If your SaaS requires Prisma or Drizzle for complex migrations or schema management by non-engineers, Bun is not ready for you yet. Prisma's engine is a Rust binary that doesn't always play nice with Bun's runtime. Drizzle works but has occasional edge cases with Bun's connection pooling.

If you are comfortable with raw SQL, and with Bun's sql tagged templates it is genuinely pleasant raw SQL, you will be fine. If you need a migration framework, roll your own with bun sql files.

3. Debugging is worse

Node has decades of debugging tooling. Chrome DevTools, --inspect-brk, VS Code launch configs. Bun's inspector works but:

  • Variables don't always resolve in the debugger
  • Async stack traces are now good since v1.3.12, but were terrible before
  • No node --watch equivalent that works with debug mode. Bun's --watch and --inspect together sometimes crash

For daily development, console.log and --watch are faster anyway. But for that one impossible bug, I missed Node's debugger.

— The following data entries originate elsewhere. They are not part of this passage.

Y5ScP2As3Sb (Cm)

Y5ScP2As3Sb was modelled from Sc6P2As3Sb (C2/m) by replacing 83.3% of the Sc by Y in an ordered pattern.

Method
r2SCAN: meta-GGA DFT (our DFT code), gave the structure
PBEsol: plane-wave DFT (our DFT code), relaxed for itself
PET-OMat-S: machine-learned potential, relaxed for itself

Computing times, on virtual CPUs of a shared AMD EPYC server
Method | k-points | One run
r2SCAN (our DFT code) | 8×4×8 | 2.4 min on 2 CPUs
PBEsol (our DFT code) | 8×4×8 | 2.8 min on 1 CPU
r2SCAN-L (VASP) | 8×4×8 | not given
r2SCAN+SOC (our DFT code) | 8×4×8 | 2.6 min on 6 CPUs
HSE06 (our DFT code) | 8×4×8 | 81 s on 12 CPUs
PET-OMat-S | n/a | under 1 s on 1 CPU
One run is the wall time to compute the 12-atom cell from scratch, at fixed geometry with those k-points, plus any analysis of its bands, orbitals and charges, which differs between methods.

The formation energy's elemental references include orthorhombic P. The density of states is a broadened average over interpolated bands, and can be 20% or more from the value at the Fermi level itself.

Properties
Property | r2SCAN | PBEsol | PET-OMat-S
Formation energy (eV/atom) | −1.696 | −1.480 | −1.446
Volume per atom (Å³) | 24.32 | 23.34 | 24.31
Bulk modulus (GPa) | 80 | 82 | 73
Density of states within 0.4 eV of E_F (states/eV per atom) | 0.10 | 0.14 | n/a

It has no band gap in r2SCAN, and the states at the Fermi level are mainly Y d and As p. It has none in HSE06 either.

Stability
At 0 K, PBEsol finds no imaginary vibration at the zone centre. Its r2SCAN energy of mixing from Sc6P2As3Sb and Y6P2As3Sb in the C2/m structure is +25 meV/atom.

Structure
The crystal is monoclinic (Cm). Its primitive cell in POSCAR format:
Y5ScP2As3Sb
1.0
0 4.0902 0
-1.8532 0 8.0044
8.9186 -2.0451 -0.0245
P Sc Y As Sb
2 1 5 3 1
Direct
0.3281 0.6619 0.6562
0.6684 0.3454 0.3369
0.1704 0.5802 0.3407
0.8306 0.4207 0.6613
0.1722 0.0921 0.3443
0.8262 0.9061 0.6525
0.4972 0.7355 0.9943
0.5043 0.2664 0.0086
0.0038 0.5025 0.0076
0.3348 0.1684 0.6696
0.6644 0.8208 0.3288
0.9997 0.0001 0.9993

4. Background job libraries are limited

BullMQ, the Redis-backed job queue, runs on Bun but has subtle timing bugs. I ended up writing a simple job queue using Bun.redis() and Bun.cron() which was added in v1.3.12 for periodic tasks.

// In-process cron, no separate worker process needed
import { cron } from "bun";

cron.schedule({
  pattern: "0 * * * *",
  task: async () => {
    await processInvoices();
  },
});

Good enough for an MVP. For serious job queues with retries, backpressure, and worker pools, I would still reach for Node and BullMQ.

5. Ecosystem documentation assumes Node

Every time you Google how to do X with Bun, you get Node.js answers that mostly work but have subtle differences. Bun's docs are excellent for what they cover, but they cover maybe 40% of what a production SaaS needs. The rest you figure out by trial, error, and reading Bun's GitHub issues.

The Bottom Line

Would I build another SaaS with Bun today? Yes.

Do it if:

  • You are greenfielding with no legacy Node deps
  • You are comfortable with raw SQL
  • Your team is small enough that debugging tooling rough edges are tolerable
  • You value iteration speed over ecosystem maturity

Don't do it if:

  • You need Prisma or Drizzle for complex migrations
  • You are using 10+ obscure npm packages with native addons
  • You have a large team and need battle-tested debugging workflows
  • Your architecture depends on complex job queues

Bun 1.3 and 1.4, what many are calling Bun 2 in spirit, is the most impressive JS runtime I have ever used for building. The dev experience is genuinely transformative. Faster feedback loops, fewer dependencies, simpler architecture.

For my next SaaS? I am starting with Bun and only reaching for Node when Bun proves insufficient. That day hasn't come yet.